PW: The casting was wonderful because there’s a scene in the diner with Jeff Morrow’s sitting there, and John Agar is nearby, and he makes a sarcastic comment about a tarantula as large as a house, and it’s a reference to the 1955 film Tarantula that starred John Agar.
DG: Yeah, obviously, and that, I think, was Phil De Guerre and Harlan saying, “Well, let’s fill this with as many of the actors from the ’50s as we can get,” but I didn’t have a voice in the casting. The big joke about casting is— Dorothy Fontana and I were friends with Steven Macht, who’s just a marvelous, marvelous character actor, and we were at the Cirque du Soleil one time and she mentioned Steven Macht. I said, “Yeah, he’s a great actor,” and I look behind me and there’s a Steven Macht and his family sitting behind us as I turn around, so we had a great time chatting with Steven again. And I had always wanted to write a script for Steven Macht.
When I was doing Sliders, they said, “Are there any actors you want to suggest?” And I said, “No, I can’t think of anyone.” And so they cast a Steven Macht, and I said, “Ah, I’m glad you did because I’ve always wanted—,” so when I actually ran into him on the set, I said, “I’ve always wanted to write a script for you. I finally got a chance.” I don’t think I told him that it was accidental, but yeah, with a good actor, you really start thinking, “I’d love to—I can imagine this actor playing this part,” and it makes it a little easier to write the part.

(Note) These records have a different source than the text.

| Formula | Space group | Case | Functional | Calculated band gap [eV] | observed |
|---|---|---|---|---|---|
| BaNi2Si | P63/mmc | (11-20) surface, 10.0 Å film | HSE12 | 0.00 | - |
| CdZn2STeSe | Cm | - | DFT-HSE06 | 1.81 | - |
| (110)-oriented MgRuNiAl surface | F-43m | film 8.4 angstroms in thickness | r²SCAN+rVV10 | 0.00 | - |
| (001)-oriented Pd6Au5Ag surface | P2/m | film 20.6 angstroms in thickness | DFT-r2SCAN | 0.00 | - |
| SiSe2 | P-4m2 | nanosheet, number of layers: 2 | r²SCAN+D3(BJ) | 1.43 | bulk SiSe2 (phase not stated): band gap 2.4 eV |
| ScLuS3 | Pnma | - | DFT-PBEsol | 1.47 | - |
| Cu2Ag2TiTe4 | C2 | - | revPBE0 | 2.27 | - |
| WO3 | P2_1/m | - | vdW-DF-C09 | 0.63 | WO3 (P21/c): band gap 2.7 eV (indirect) |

Formula & Symmetry & Functional & Mean distance from Br to its nearest neighbour [Å] \\
\hline
CsTaOBrCl$_{3}$ & P1 & r²SCAN & 2.536 \\
KVBrCl$_{5}$ & Imm2 & r²SCAN & 2.477 \\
Calculated properties

Formula; Symmetry; Theory; Remark; Result; measured
Mn₂OS; P2₁/m, No. 11; DFT-PBEsol; -; "d_min(O–first shell) 2.057 Å; longest O bond length in the first coordination shell 2.194 Å"; -
FeCl2; C2/m; rev-vdW-DF2; not the ground state; volume 20.6 Å^3/atom; FeCl2 (R-3m): volume = 21.91 Å³/atom (diffraction)
MoSi₄Zr₃; Pm, No. 6; PET-OMat-S (machine-learned potential); without LO-TO splitting; highest-frequency Γ mode without LO–TO splitting 397 cm^-1; -
LiP₃TaTl; Ama2, No. 40; PET-MAD-S 1.6 (machine-learned potential); without LO-TO splitting; highest-frequency Γ mode without LO–TO splitting 393 cm^-1; -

First-principles data

| crystal | symmetry | case | experiment | theory | remark | volume [Å³ per atom] |
|---|---|---|---|---|---|---|
| CoNiSi4 | Pmmn | biaxial ε∥ = -1.5%, (100) plane | - | r2SCAN meta-GGA | - | 12.4 |
| antimony triselenide (Sb2Se3) | P-3m1 | - | Sb2Se3 (Pnma): volume = 27.09 Å³/atom (diffraction) | PBEsol+D3(BJ) | - | 25.8 |
| CaCu2O2 | I4_1/amd | - | - | rigid-ion Morse (force field) | doubtful: it relaxed to a cell whose proportions differ from the given one's by over 8% | 11.4 |
| SbSc2Sn | Cmcm | - | - | r2SCAN meta-GGA | - | 24.7 |
| NaCu3Se2 | R-3m | - | - | PET-OMat-S (machine-learned potential) | - | 18.3 |
| CrFeH | Pmma | - | - | r2SCAN meta-GGA | - | 7.7 |
| BaSb4 | P2_1/c | - | - | DFT (PBEsol) | - | 39.6 |
| LuO4W | C2/c | - | - | DFT (PBEsol) | - | 11.6 |
| 21H-silicon carbide | - | biaxial ε∥ = -1%, (0001) plane | unstrained SiC (51-layer polytype, R3m): volume = 10.34 Å³/atom (diffraction) | r2SCAN+D3(BJ) | - | 10.0 |
| Ca2O4V | I4/mmm | - | - | HSE06 hybrid DFT | - | 12.0 |
| NiSn2U | P4/nmm | - | - | BEEF-vdW | not the ground state; doubtful | 22.4 |
| CoMn3Ni4 | P4/mmm | - | - | MEAM (force field) | - | 11.5 |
DFT results

Q: What does r2SCAN+rVV10 give for the reaction Ru(EtCp)(dmpd) → C14H19Ru* + H* (by C-H scission; Ru(EtCp)(dmpd) = (2,4-dimethylpentadienyl)(ethylcyclopentadienyl)ruthenium) at a full inhibitor layer of pyridine (bound by pyridine → pyridine*; 2.5 per nm²) on bare Ru(0001) (1.57 nm² cell)?
A: The C–H distance of the forming or breaking bond in the activated complex is 1.62 Å, the H–Ru distance of the forming or breaking bond in the activated complex is 1.65 Å and the C–Ru distance of the forming or breaking bond in the activated complex is 2.32 Å.

Task: estimate the r2SCAN+rVV10 result for the reaction HfCp2Cl2 → C10H9Cl2Hf* + H* (by C-H scission; HfCp2Cl2 = dichlorobis(cyclopentadienyl)hafnium) at a full inhibitor layer of (dimethylamino)trimethylsilane (bound by SiMe3(NMe2) → SiC5H14N* + ½ H2; 2.0 per nm²) on clean (110) facet of W (1.48 nm² cell) (remark: the inhibitors move aside, over an unknown barrier).
Answer: C–H distance of the forming or breaking bond in the activated complex 1.55 Å, H–W distance of the forming or breaking bond in the activated complex 1.84 Å and C–W distance of the forming or breaking bond in the activated complex 2.54 Å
{"formula": "orthorhombic silicon dioxide", "sg": "Fddd", "case": "ISPIN = 1", "xc": "r2SCAN", "formation energy per atom [eV/atom]": -2.9, "experimental value": "SiO2 (cristobalite): formation enthalpy -909.5 kJ/mol (298 K, marked uncertain)"}
{"formula": "majindeite (Mo3Mg2O8)", "xc": "r2SCAN+U", "formation energy per atom [eV/atom]": -2.3}
{"formula": "tetragonal ZnSi6P2", "sg": "I4_1/amd", "xc": "r2SCAN", "formation energy per atom [eV/atom]": -0.1}
{"formula": "monoclinic Ti2CuO5", "sg": "C2/c", "xc": "r2SCAN+U", "formation energy per atom [eV/atom]": -2.6}
{"formula": "tetragonal ZnBeNi2", "sg": "P4/mmm", "xc": "r2SCAN", "formation energy per atom [eV/atom]": -0.3}
{"formula": "Sr3PbO4", "sg": "Pm-3m", "xc": "r2SCAN", "formation energy per atom [eV/atom]": -2.5}
{"formula": "Co2PdSn4", "sg": "R-3m", "xc": "PBEsol", "formation energy per atom [eV/atom]": -0.2}
{"formula": "Zn4Al13O22(NO2)2F", "sg": "P-1", "xc": "r2SCAN+rVV10", "formation energy per atom [eV/atom]": -2.7}
{"formula": "Ta2Os3IrZn2", "sg": "P-4m2", "xc": "r2SCAN", "formation energy per atom [eV/atom]": -0.3}
{"formula": "hexagonal MoWTe4", "sg": "P-6m2", "xc": "HSE06", "formation energy per atom [eV/atom]": -0.2}
{"formula": "orthorhombic Ni2YLaO7", "sg": "Imma", "xc": "r2SCAN+U", "formation energy per atom [eV/atom]": -2.1}
{"formula": "Na3BO3", "sg": "P63/m", "xc": "r2SCAN", "formation energy per atom [eV/atom]": -2.1}
{"formula": "monoclinic Ti4ScN5", "sg": "C2/m", "xc": "r2SCAN", "formation energy per atom [eV/atom]": -2.0}
{"formula": "orthorhombic Hf3Zn3LuF21", "sg": "Cmc2_1", "xc": "PBE0", "formation energy per atom [eV/atom]": -3.5}
{"formula": "tetragonal GeSiC2", "sg": "P-4m2", "xc": "r2SCAN", "formation energy per atom [eV/atom]": 0.1}
{"formula": "Ba(IO3)2·H2O", "sg": "P-1", "xc": "r2SCAN", "formation energy per atom [eV/atom]": -1.1, "experimental value": "Ba(IO3)2(H2O) (monoclinic, C2/c): formation enthalpy -1337 kJ/mol (298 K)"}
{"formula": "hexagonal GaCo6MgGe5", "sg": "P-6m2", "xc": "r2SCAN", "formation energy per atom [eV/atom]": -0.1}
{"formula": "pilsenite (Bi4Te3)", "xc": "r2SCAN+D4", "formation energy per atom [eV/atom]": 0.0}
{"formula": "orthorhombic ZnDyCsTe3", "sg": "Cmcm", "xc": "r2SCAN+rVV10", "formation energy per atom [eV/atom]": -1.3}
{"formula": "tetragonal AlIn3S6", "sg": "I4_1/amd", "xc": "r2SCAN", "formation energy per atom [eV/atom]": -0.9}
{"formula": "rhombohedral nickel(II) tellurite", "sg": "R-3", "xc": "r2SCAN+U", "formation energy per atom [eV/atom]": -1.2}
{"formula": "rhombohedral YSm5N4", "sg": "R-3m", "xc": "r2SCAN", "formation energy per atom [eV/atom]": -1.4}
{"formula": "NaCoRh2O5", "sg": "Cmcm", "xc": "r2SCAN+U", "formation energy per atom [eV/atom]": -1.2}
{"formula": "trigonal Ta3Ti2Mg4N9", "sg": "P-3m1", "xc": "r2SCAN", "formation energy per atom [eV/atom]": -1.4}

crystal  space group  system  lab value  theory  remark  result
LuY2Ni3Sb3 (11-20) surface  P3m1, No. 156  9.0 Å thin film  -  PBE  -  surface formation energy 1.25 J m-2
anatase-type ZrO2 (001) surface  I41/amd, No. 141  13.5 Å thin film  ZrO2 (phase not stated): electron affinity = 2.5 eV  LDA  -  conduction band minimum below the vacuum level 3.35 eV
K2CuAs (010) surface  Cmcm, No. 63  15.2 Å thin film  -  PBE+D3  -  calculated energy gap 0.00 eV
PdPtTe2  P-3m1  neutral Te-on-Pt antisite, 36-atom cell  -  PBEsol  -  average outward movement of the atoms coordinating the defect site 0.152 Å; greatest distance moved by any host atom 0.219 Å
Ba3SnO5  I4/mcm, No. 140  -  -  MACE-MPA-0+D3(BJ) (machine-learned potential)  -  Voigt–Reuss–Hill shear modulus 31.16 GPa; Young's modulus (Voigt–Reuss–Hill average) 80.74 GPa; C11 97.99 GPa; C12 36.17 GPa; C13 53.76 GPa; C33 118.6 GPa
Bi2Sb2SeTe5  Pm  sheet, 1 layer  -  r²SCAN+D3(BJ)  -  calculated direct band gap 1.257 eV
Pt2GeCO2  Pc  -  -  PBEsol  -  bulk modulus B 107 GPa
In2GaSb2As  Cm, No. 8  Al-on-Ga substitution, 1 of 6 replaced  -  PBE+D4  doubtful: it includes the strain energy of another functional's geometry  ΔE_sub -0.07 eV
HfO2  -  (001) slab, roughly 8 Å in thickness, outermost Hf sites occupied by Si  -  LDA  -  conduction band minimum below the vacuum level 4.16 eV
PbCdSeTe  R3m  -  -  PET-OMat-S (machine-learned potential)  -  mean atomic volume 29.3 Å³/atom
In2Ga5P7  Imm2, No. 44  neutral In vacancy, 28-atom supercell, referenced to the pure elements  -  r2SCAN  -  formation enthalpy 4.37 eV
Cd5HgS6  Pm, No. 6  neutral S vacancy (site 4 of 6), 24-atom supercell, referenced to the pure elements  -  MACE-MPA-0 (machine-learned potential)  -  formation enthalpy 2.04 eV
InGa3As4  R3m, No. 160  Fe-on-Ga substitution (site 2 of 3), 1 of 12 replaced  -  PBE  doubtful  lattice parameter c 40.70 Å
CsRbSn4Cl5Br5  P1, No. 1  -  -  LDA  -  mean atomic volume 28.2 Å³/atom
Rh2O3(II)-type In2O3 (100) surface  -  8.0 Å thin film  In2O3 (Ia-3): ionisation energy = 8.15 eV  PBEsol  -  ionisation energy 5.86 eV
InGaAlN3  P3m1  (11-20) surface, 4.9 Å film  -  PBE+D3  doubtful: it includes the strain energy of another functional's geometry  surface formation energy 1.80 J m-2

{"formula": "melt-quenched amorphous C (mass density 3.289 g cm⁻³)", "xc": "r2SCAN+rVV10", "remark": "a learned potential made the glass", "elastic modulus (E) [GPa]": 885, "average coordination number": 3.92, "mean bond length [angstrom]": 1.539, "energy of formation ΔEf [eV per atom]": 0.585, "hydrostatic pressure [GPa]": 3.8}
{"formula": "melt-quenched amorphous C₅₄B₂₆Si₁₁N₉ (mass density 2.165 g cm⁻³)", "xc": "r2SCAN+rVV10", "remark": "a learned potential made the glass", "elastic modulus (E) [GPa]": 202, "average coordination number": 3.38, "mean bond length [angstrom]": 1.615, "energy of formation ΔEf [eV per atom]": 0.210, "hydrostatic pressure [GPa]": -1.7}
{"formula": "melt-quenched amorphous B₃₂C₆₃H₅ (mass density 2.732 g cm⁻³)", "xc": "r2SCAN+rVV10", "remark": "a learned potential made the glass", "elastic modulus (E) [GPa]": 434, "average coordination number": 3.89, "mean bond length [angstrom]": 1.578, "energy of formation ΔEf [eV per atom]": 0.456, "hydrostatic pressure [GPa]": 11}
{"formula": "melt-quenched amorphous B₁₈C₁₄H₅₀N₁₈ (mass density 2.080 g cm⁻³)", "xc": "r2SCAN+rVV10", "remark": "a learned potential made the glass", "elastic modulus (E) [GPa]": 168, "average coordination number": 3.68, "mean bond length [angstrom]": 1.517, "energy of formation ΔEf [eV per atom]": -0.277, "hydrostatic pressure [GPa]": 20}
{"formula": "melt-quenched amorphous C₄₈B₄₂Si₁₀ (mass density 2.847 g cm⁻³)", "xc": "r2SCAN+rVV10", "remark": "a learned potential made the glass", "elastic modulus (E) [GPa]": 368, "mean bond length [angstrom]": 1.667, "energy of formation ΔEf [eV per atom]": 0.305, "hydrostatic pressure [GPa]": 12}
{"formula": "melt-quenched amorphous Si₄₃C₄₀O₉H₈ (at.%, mass density 2.493 g cm⁻³)", "xc": "r2SCAN+rVV10", "remark": "a learned potential made the glass", "elastic modulus (E) [GPa]": 196, "mean bond length [angstrom]": 1.890, "energy of formation ΔEf [eV per atom]": -0.233, "hydrostatic pressure [GPa]": -8.0}
{"formula": "melt-quenched amorphous C₀.₇₅H₀.₂₅ (mass density 2.624 g cm⁻³)", "xc": "r2SCAN+rVV10", "remark": "a learned potential made the glass", "elastic modulus (E) [GPa]": 454, "average coordination number": 3.57, "mean bond length [angstrom]": 1.497, "energy of formation ΔEf [eV per atom]": 0.375, "hydrostatic pressure [GPa]": 17}
{"formula": "melt-quenched amorphous C₆H₂₀N₇Si₆₇ (mass density 2.205 g cm⁻³)", "xc": "r2SCAN+rVV10", "remark": "a learned potential made the glass", "elastic modulus (E) [GPa]": 99.2, "average coordination number": 3.89, "mean bond length [angstrom]": 2.233, "energy of formation ΔEf [eV per atom]": 0.0723, "hydrostatic pressure [GPa]": 0.82}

Task: estimate the linear response in r²SCAN result for orthorhombic Sm2Pt3Ga5 in Ibam, no. 72.
Answer: e-ph coupling parameter λ from the r²SCAN meta-GGA 0.61

Task: estimate the linear response in r²SCAN result for WCoB in Pnma.
Answer: e-ph coupling parameter λ from the r²SCAN meta-GGA 0.12

Q: What does linear response in r²SCAN give for B1 zirconium mononitride?
A: The e-ph coupling parameter λ from the r²SCAN meta-GGA is 0.84.
In the lab, it shows an electron–phonon coupling constant of 0.67.

Task: estimate the linear response in r²SCAN result for hexagonal BaYCd4 in P6/mmm, no. 191.
Answer: e-ph coupling parameter λ from the r²SCAN meta-GGA 0.51

Task: estimate the linear response in r²SCAN result for trigonal Mo2Si in P-31m, no. 162.
Answer: e-ph coupling parameter λ from the r²SCAN meta-GGA 0.39

Task: estimate the linear response in r²SCAN result for tetragonal NdCu2Ge2 in I4/mmm, no. 139.
Answer: e-ph coupling parameter λ from the r²SCAN meta-GGA 0.29

Q: What does linear response in r²SCAN give for trigonal TaGeSi in P3_212, no. 153?
A: The e-ph coupling parameter λ from the r²SCAN meta-GGA is 0.67.

Q: What does linear response in r²SCAN give for tetragonal Ta7W5 in P4/mmm, no. 123?
A: The e-ph coupling parameter λ from the r²SCAN meta-GGA is 0.56.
Calculated properties

w-AlN, hydrogen in an interstitial position neighboring a nitrogen vacancy defect (H_i–Vac_N), charge +1, spin 1/2, about C1 symmetry, nucleus: Al with 3 N at 1.85 to 1.89 Å, 3.17 Å from the atom with the most spin
functional: DD-PBE0 on HSE06 geometries
remark: this charge is never the stable one; the isotropic part lacks core polarization
isotropic ²⁷Al HFCC: 216 MHz
b(²⁷Al) = (A_∥ − A_iso)/2: 20.7 MHz

alpha-Al2O3 (space group R-3c), interstitial C, charge +1, spin 1/2, about C1 symmetry, nucleus: Al with 5 O at 1.80 to 2.06 Å and 1 C at 1.86 Å, 1.86 Å from the atom with the most spin
functional: PBEsol on HSE06 geometries
remark: this charge is never the stable one; the isotropic part lacks core polarization
isotropic ²⁷Al HFCC: -11.0 MHz
b(²⁷Al) = (A_∥ − A_iso)/2: 2.85 MHz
Task: estimate the PBE0@PBE result for an atomically thin sheet of GaS.
Answer: calculated band gap Eg 3.9 eV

Calculated properties

* orthorhombic PdPtSn2 (space group Pmn21, orthorhombic): DFT-PBEsol density of electronic states g(E) within roughly 0.4 eV on either side of the Fermi level 0.270 states/eV per atom, ω_max(Γ) of the simulation cell 193.4 cm⁻¹, PdSn–PtSn mixing energy (Pnma endmembers as reference) -11.59 meV/atom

Formula  Symmetry  System  Theory  Remark  Mean electron effective mass [m_e]
Al1 Mg2 Na1 Se4  I-42m, no. 121  -  SOGGA  -  0.20
In2 S1 Se1  P63mc, no. 186  free-standing 2D crystal, layer number N = 1  HSE06+D3  -  0.22
RbSnInCl6  P312  -  r²SCAN  -  1.16
Bi1 S6 Sb2 Sc1  Cm, no. 8  -  r²SCAN  -  0.60
Ag2CdHg3Al2S8  C2  -  GGA-PBEsol  -  0.11
Ag3 K1 Se4 Zr1  P-43m, no. 215  -  LDA  -  0.25
Cl6 Ge1 Rb1 V1  P312, no. 149  -  GGA-PBEsol  doubtful: the gap is so narrow that the bands may be inverted  4.08
Br1 Cl3 Cs2 I2 Sn1  Fmm2, no. 42  -  SCAN+rVV10  -  0.46
S5 Se1 Sr6  C2/m, no. 12  -  r2SCAN+rVV10  doubtful  0.41
W3Se3S2Te  Cm  -  r2SCAN+D3(BJ)  -  0.61
O6 Ta2 V1  C2/m, no. 12  -  TM  doubtful  1.52
Al2 Ga3 In1 Rb4  Cm, no. 8  -  r²SCAN  doubtful: the gap is so narrow that the bands may be inverted  0.21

For instance, one thing I was writing, I imagined Majel Barrett playing the part. We never sold it, though, but I always imagined that character as Majel Barrett, because Majel had an incredible presence. She had incredible elegance, and I don’t think anyone ever gave her all the opportunities she needed to really shine. I mean, Star Trek was fine, but I really think she needed to be in some big pictures.
PW: She was an amazing actress. Nurse Chapel was not the most well defined character after a great introduction.
DG: Yeah, and Lwaxana Troi was Eve Arden. I was like, okay, great. Thanks very much.
PW: Yeah, she was a bit over-the-top, although she was really good in that episode.
DG: She was good, yeah.
PW: I loved her in the episode with David Ogden Stiers where a planet’s people had to kill themselves at age 60. she fell in love with him.
DG: Look, you hand Majel a script and she is going to give you a great performance, no matter what is in the script. She is going to give you her best. And she had a lot of fun playing Lwaxana Troi.
PW: I could tell, yeah.
DG: But I always felt that she was capable of much better than the scripts gave her, but she always had that presence on screen as Nurse Chapel or whatever. She always had screen presence. So you can’t fault her. Like Cloris Leachman, who could have been a great dramatic actress, but got the comedy parts instead. She would go over the top if necessary. Frau Blucher. But she was in one of the last seasons of Hawaii 5-0 as a demented old lady, and the interesting thing about that is she made it work. It’s like, “Oh my God, that’s Cloris Leachman.” And she made it. It was a small part, but that thing we say, there are no small parts, only small actors. She made her scenes work. You ended up with enormous empathy for this dear little old lady.